In the promotional trailer for the movie, narrated by a man in a cemetery, he tells us that in the movie Mary Kent, the Kent's only daughter kills a bunch of people. Later, Vicki Monroe and her family movie into the Kent's home. Wishman said she usually created trailers before she shot her movie. Some of the footage in the trailer is in the movie, but it seemed to me some of it was not.
To step outside the events of the film for a moment, evidently, a disgruntled employee at the film lab destroyed about 40% of Wishman's footage (and other people's negatives as well, but what films those might have been, I don't know). Thus she was left with no more than 60% of the original film plus outtakes, with no money for reshoots. The film was done on a rather low budget, with some scenes shot in and around Wishman's own home.

She took about eight months to try to create a new script that would make sense of what she had left. She also stuck in some brief outtakes from some of her other movies. I don't know if Vicki Monroe became Vicki Kent before she had started shooting the film, or if that happened as a result of the sabotage. Or maybe Vicki Monroe became Vicki Todd, a character named in the end credits, but I'm not sure who that was in the movie.
Why, if Wishman was in need of footage, there would be footage in the trailer that's not in the film, I'm not sure. Perhaps she couldn't find a way to have it fit the new script. On the commentary track, she also mentions that she has lots of other outtakes, which she thought she could use for another movie (she never made it) she'd call
Axe of Violence. Evidently she'd been talking about doing Axe of Violence since 1988; I'm not sure when the commentary track was recorded.
To get back to the movie, Billy and Mary want their sister back in the asylum. They try to "gaslight" her, secretly spooking her by various means, and she's already in a pretty unstable state. She does catch on to some extent to what they're trying to do... and then there are a bunch more murders.

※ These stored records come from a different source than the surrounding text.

Calculated properties

Ca$_{4}$TeSI$_{2}$ (P2/m, monoclinic) was studied in r2SCAN, where its average distance from I to its 6 nearest neighbors equals 3.326 angstrom.
Within HSE06, Rb2KInI4 (P2/m) is found to have an average distance from I to its 6 nearest neighbors of 3.638 angstrom.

First-principles data

| Compound | Space group | Method | Computed fundamental gap from G0W0 without electron–hole interaction [eV] |
|---|---|---|---|
| SrTeO4 | Pbcn | G0W0 from r2SCAN, before the exciton | 5.45 |
| Al2CTe | I-42d | G0W0 from r2SCAN, before the exciton | 1.71 |
| P2Te2O9 | Cc | G0W0 from r2SCAN, before the exciton | 6.11 |
| SrCaSn | Pnma | G0W0 from r2SCAN, before the exciton | 0.84 |
| In2AlN3 | Cmc21 | G0W0 from r2SCAN, before the exciton | 2.20 |
| cubic CdF2 | - | G0W0 from r2SCAN, before the exciton | 6.50 |
| Mg2Cd3Se5 | I-4m2 | G0W0 from r2SCAN, before the exciton | 2.64 |
| Na2TeO4 | P21/c | G0W0 from r2SCAN, before the exciton | 5.12 |
| Hg2ZnTe3 | Cc | G0W0 from r2SCAN, before the exciton | 0.49 |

Now, that plot may sound vaguely coherent, but watching the movie, I found it quite hard to follow. The constant narration by the detective, and the almost total lack of any dialogue spoken by the characters makes it pretty odd. If I understood the commentary track correctly, they did shoot without sound. They probably meant to add the sound later, but whether they originally intended the movie to be narrated by the detective, I'm not sure. One is reminded of the movie The Creeping Terror (1964) which ended up being narrated in post-production, because the sound equipment was accidentally dropped in a lake. Other cheap movies like The Hollywood Strangler Meets the Skid Row Slasher (1979) relied upon narration, and I Woke Up Early the Day I Died (1998) did so probably in imitation of films like these.

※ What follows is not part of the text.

Simulation summary

[SCAN] RbZn2BO3H2 (R32): calculated band gap = 4.67 eV
[GGA-PBE] C4Si2TaTi (P3m1), +1.6% biaxial strain in the (11-20) plane: strain normal to the (11-20) plane = -0.864 %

Other films, coherent in themselves, had narration after they were completed for various reasons (sometimes years or decades later), such as Häxan (1922), Dementia (1955), and Blade Runner (1982). A Night to Dismember is different from all of these in that it would be completely unintelligible without the narration!
The DVD's commentary track features Wishman and her frequent cinematographer C. Davis "Chuck" Smith. It is quite funny, as they often rib each other, and is arguably more enjoyable than the movie. The movie, incoherent as it is, is still fairly entertaining. As a disaster, it is better than many of those bad films which came out the way they were supposed to, which are merely incompetent and often boring.